At first glance, a function is first defined by a name (a string type) and a pointer to the code, or address. You can associate some source code and a few ad hoc metaproperties. FORTH gets along with it because the ABI and the callee/caller interface is just the stack, with as much implicitness as possible "to shave layers and get more performance", at the cost that we know:
- No accountability
- No explicit interface : you have to run the actual code to know what it actually does and it hits the halting problem (if you ever dare to try formal-proofing Forth code).
- Type confusion
Hence why I steer toward the strong typing world. Whenever a language tries to be "smart" and attempts to guess what the user wants, you get WAT-level madness. You can try to explain it away but the layers of semantic and other cruft can't go away.
So a function is also an interface : Pascal/Ada/VHDL strictly define it, what goes in and what goes out. The interface is a list of input parameters and results/outputs. They both reside on the data/call stack (the function's context), as well as temporary data.
So here comes the "brilliant idea" that currently drives my research:
A function can be defined as a name associated to the bundle of 3 structures (the input, the temporary, and the output data). This is of course a high-level, unoptimised view but this is a great guide for the design of a language, as it creates a uniform, simplified picture. All you have to do is define a flexible, convenient, effective typing system, and you get your functions easily, without having to deal with early optimisations (looking at you, Ada).
When you see things like this, implementation and debugging become simpler than usual compiled languages, without falling into crazy semantic traps as with Scheme/Haskell/JavaScript...
The "tri-structure" that defines a function is quite easy to turn into a directed-data-depency-graph and it is not difficult to process & optimise, for example to eliminate duplicates or infer copies... Which will be a lower-level view at the generated code, while the original code can remain straight-forward to examine/debug.

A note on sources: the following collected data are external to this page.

Relaxed structures: TiSn2O6

In TiSn2O6, every Sn atom was replaced by Si, Ge, Hf or Pb. Each began in the structure of TiSn2O6, and the atoms and the lattice relaxed within its symmetry.

TiSn2O6 (P-31m), relaxed in r2SCAN+rVV10 (our DFT code):
{"group": "P-31m", "cell": {"a": 5.176, "c": 4.338}, "sites": [["O", "6k", 0, 0.3237, 0.2482], ["Sn", "2d", "1/3", "2/3", 0.5], ["Ti", "1a", 0, 0, 0]]}

TiSn2O6 (P-31m), relaxed in TM (VASP):
{"group": "P-31m", "cell": {"a": 5.216, "c": 4.365}, "sites": [["O", "6k", 0, 0.3233, 0.2467], ["Sn", "2d", "1/3", "2/3", 0.5], ["Ti", "1a", 0, 0, 0]]}

TiSn2O6 (P-31m), relaxed in WC (SIESTA):
{"group": "P-31m", "cell": {"a": 5.256, "c": 4.316}, "sites": [["O", "6k", 0, 0.3219, 0.2431], ["Sn", "2d", "1/3", "2/3", 0.5], ["Ti", "1a", 0, 0, 0]]}

TiSi2O6 (P-31m), relaxed in r2SCAN (our DFT code):
{"group": "P-31m", "cell": {"a": 4.579, "c": 4.266}, "sites": [["O", "6k", 0, 0.3511, 0.2734], ["Si", "2d", "1/3", "2/3", 0.5], ["Ti", "1a", 0, 0, 0]]}

TiSi2O6 (P-31m), relaxed in PBEsol (our DFT code):
{"group": "P-31m", "cell": {"a": 4.585, "c": 4.264}, "sites": [["O", "6k", 0, 0.3502, 0.2722], ["Si", "2d", "1/3", "2/3", 0.5], ["Ti", "1a", 0, 0, 0]]}

TiSi2O6 (P-31m), relaxed in LDA (VASP):
{"group": "P-31m", "cell": {"a": 4.565, "c": 4.227}, "sites": [["O", "6k", 0, 0.35, 0.2718], ["Si", "2d", "1/3", "2/3", 0.5], ["Ti", "1a", 0, 0, 0]]}

TiSi2O6 (P-31m), relaxed in r2SCAN+rVV10 (our DFT code):
{"group": "P-31m", "cell": {"a": 4.574, "c": 4.254}, "sites": [["O", "6k", 0, 0.3512, 0.2729], ["Si", "2d", "1/3", "2/3", 0.5], ["Ti", "1a", 0, 0, 0]]}

TiSi2O6 (P-31m), relaxed in TM (VASP):
{"group": "P-31m", "cell": {"a": 4.596, "c": 4.282}, "sites": [["O", "6k", 0, 0.3515, 0.2726], ["Si", "2d", "1/3", "2/3", 0.5], ["Ti", "1a", 0, 0, 0]]}

TiSi2O6 (P-31m), relaxed in WC (SIESTA):
{"group": "P-31m", "cell": {"a": 4.606, "c": 4.251}, "sites": [["O", "6k", 0, 0.351, 0.27], ["Si", "2d", "1/3", "2/3", 0.5], ["Ti", "1a", 0, 0, 0]]}

TiGe2O6 (P-31m), relaxed in LDA (VASP):
{"group": "P-31m", "cell": {"a": 4.815, "c": 4.272}, "sites": [["Ge", "2d", "1/3", "2/3", 0.5], ["O", "6k", 0, 0.3384, 0.2588], ["Ti", "1a", 0, 0, 0]]}

TiGe2O6 (P-31m), relaxed in r2SCAN+rVV10 (our DFT code):
{"group": "P-31m", "cell": {"a": 4.796, "c": 4.299}, "sites": [["Ge", "2d", "1/3", "2/3", 0.5], ["O", "6k", 0, 0.3409, 0.2616], ["Ti", "1a", 0, 0, 0]]}

TiGe2O6 (P-31m), relaxed in TM (VASP):
{"group": "P-31m", "cell": {"a": 4.834, "c": 4.323}, "sites": [["Ge", "2d", "1/3", "2/3", 0.5], ["O", "6k", 0, 0.3407, 0.2603], ["Ti", "1a", 0, 0, 0]]}

TiGe2O6 (P-31m), relaxed in WC (SIESTA):
{"group": "P-31m", "cell": {"a": 4.862, "c": 4.298}, "sites": [["Ge", "2d", "1/3", "2/3", 0.5], ["O", "6k", 0, 0.3394, 0.2568], ["Ti", "1a", 0, 0, 0]]}

TiHf2O6 (P-31m), relaxed in PBEsol (our DFT code) (doubtful: two programs disagree under PBEsol):
{"group": "P-31m", "cell": {"a": 5.23, "c": 4.345}, "sites": [["Hf", "2d", "1/3", "2/3", 0.5], ["O", "6k", 0, 0.3205, 0.2511], ["Ti", "1a", 0, 0, 0]]}

TiHf2O6 (P-31m), relaxed in LDA (VASP):
{"group": "P-31m", "cell": {"a": 5.189, "c": 4.297}, "sites": [["Hf", "2d", "1/3", "2/3", 0.5], ["O", "6k", 0, 0.3211, 0.2514], ["Ti", "1a", 0, 0, 0]]}

TiHf2O6 (P-31m), relaxed in r2SCAN+rVV10 (our DFT code):
{"group": "P-31m", "cell": {"a": 5.235, "c": 4.338}, "sites": [["Hf", "2d", "1/3", "2/3", 0.5], ["O", "6k", 0, 0.3209, 0.2508], ["Ti", "1a", 0, 0, 0]]}

TiHf2O6 (P-31m), relaxed in TM (VASP):
{"group": "P-31m", "cell": {"a": 5.243, "c": 4.353}, "sites": [["Hf", "2d", "1/3", "2/3", 0.5], ["O", "6k", 0, 0.322, 0.2515], ["Ti", "1a", 0, 0, 0]]}

TiHf2O6 (P-31m), relaxed in WC (SIESTA):
{"group": "P-31m", "cell": {"a": 5.231, "c": 4.323}, "sites": [["Hf", "2d", "1/3", "2/3", 0.5], ["O", "6k", 0, 0.3216, 0.2509], ["Ti", "1a", 0, 0, 0]]}

TiPb2O6 (P-31m), relaxed in PBEsol (our DFT code):
{"group": "P-31m", "cell": {"a": 5.404, "c": 4.389}, "sites": [["O", "6k", 0, 0.3121, 0.2379], ["Pb", "2d", "1/3", "2/3", 0.5], ["Ti", "1a", 0, 0, 0]]}

TiPb2O6 (P-31m), relaxed in LDA (VASP):
{"group": "P-31m", "cell": {"a": 5.396, "c": 4.344}, "sites": [["O", "6k", 0, 0.3113, 0.2362], ["Pb", "2d", "1/3", "2/3", 0.5], ["Ti", "1a", 0, 0, 0]]}

TiPb2O6 (P-31m), relaxed in r2SCAN+rVV10 (our DFT code):
{"group": "P-31m", "cell": {"a": 5.389, "c": 4.377}, "sites": [["O", "6k", 0, 0.3133, 0.2391], ["Pb", "2d", "1/3", "2/3", 0.5], ["Ti", "1a", 0, 0, 0]]}

TiPb2O6 (P-31m), relaxed in TM (VASP):
{"group": "P-31m", "cell": {"a": 5.439, "c": 4.4}, "sites": [["O", "6k", 0, 0.3129, 0.2374], ["Pb", "2d", "1/3", "2/3", 0.5], ["Ti", "1a", 0, 0, 0]]}

TiPb2O6 (P-31m), relaxed in WC (SIESTA):
{"group": "P-31m", "cell": {"a": 5.491, "c": 4.345}, "sites": [["O", "6k", 0, 0.3108, 0.2329], ["Pb", "2d", "1/3", "2/3", 0.5], ["Ti", "1a", 0, 0, 0]]}

TiGe2O6 (P-31m), held on the lattice of TiSn2O6, relaxed in r2SCAN (our DFT code):
{"group": "P-31m", "cell": {"a": 5.184, "c": 4.357}, "sites": [["Ge", "2d", "1/3", "2/3", 0.5], ["O", "6k", 0, 0.3405, 0.2678], ["Ti", "1a", 0, 0, 0]]}

TiGe2O6 (P-31m), held on the lattice of TiSn2O6, relaxed in PBEsol (our DFT code):
{"group": "P-31m", "cell": {"a": 5.191, "c": 4.349}, "sites": [["Ge", "2d", "1/3", "2/3", 0.5], ["O", "6k", 0, 0.3387, 0.2659], ["Ti", "1a", 0, 0, 0]]}

TiGe2O6 (P-31m), held on the lattice of TiSn2O6, relaxed in LDA (VASP):
{"group": "P-31m", "cell": {"a": 5.175, "c": 4.303}, "sites": [["Ge", "2d", "1/3", "2/3", 0.5], ["O", "6k", 0, 0.3375, 0.2647], ["Ti", "1a", 0, 0, 0]]}

TiGe2O6 (P-31m), held on the lattice of TiSn2O6, relaxed in r2SCAN+rVV10 (our DFT code):
{"group": "P-31m", "cell": {"a": 5.176, "c": 4.338}, "sites": [["Ge", "2d", "1/3", "2/3", 0.5], ["O", "6k", 0, 0.3405, 0.2672], ["Ti", "1a", 0, 0, 0]]}

TiGe2O6 (P-31m), held on the lattice of TiSn2O6, relaxed in TM (VASP):
{"group": "P-31m", "cell": {"a": 5.216, "c": 4.365}, "sites": [["Ge", "2d", "1/3", "2/3", 0.5], ["O", "6k", 0, 0.3397, 0.2659], ["Ti", "1a", 0, 0, 0]]}

TiGe2O6 (P-31m), held on the lattice of TiSn2O6, relaxed in WC (SIESTA):
{"group": "P-31m", "cell": {"a": 5.256, "c": 4.316}, "sites": [["Ge", "2d", "1/3", "2/3", 0.5], ["O", "6k", 0, 0.3371, 0.2615], ["Ti", "1a", 0, 0, 0]]}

You can imagine a function that is declared as:
function some_processing( u8 a, u16 b, u32 c) returns (u8 d, *u16 e) is u8 t, v; begin ... ... some code ... end;
This means that the "bundle" is actually a higher-level struct with 3 elements, such as
struct struct_some_function is struct arguments is u8 a, u16 b, u32 c end argument, struct locals is u8 t, v end locals struct results is u8 d, *u16 e end results end struct;
I hope you get the idea.
I don't know of a language that does this transform, can anyone comment on this ?
-
Typing (for realz)
05/20/2024 at 02:41 • 0 commentsHello 2024, here I am again !
The old log 5. Typing had a few ideas but some water has flowed under the bridges since...
Concerning the "just an integer" idea, I have discarded it because it's just a bat5h1t crazy time bomb that's furiously ticking and eager to blow just like it did in C. So I have decided that all the types should be fully defined at declaration time.
But what if I want a "whatever" type, just to get the ball rolling and not care until later ? Enters Mr Cockroft with his insane DEC64 format. Look at https://www.crockford.com/dec64.html ... To say that I endorse it is an exaggeration but in the context of what I intend to use if for (prototype algorithms before refining the implementation), it's "good enough" and provides some convenience for integer platforms. It is somewhat inspired by the JavaScript tradition and provides 56 bits of integerness, some weird scaling rules, but it is not as inconvenient as IEEE754 and I guess I can use if for some DSP work for example.
So here are the scalar types :
- Padding (P) (no type, no read or write, no meaning)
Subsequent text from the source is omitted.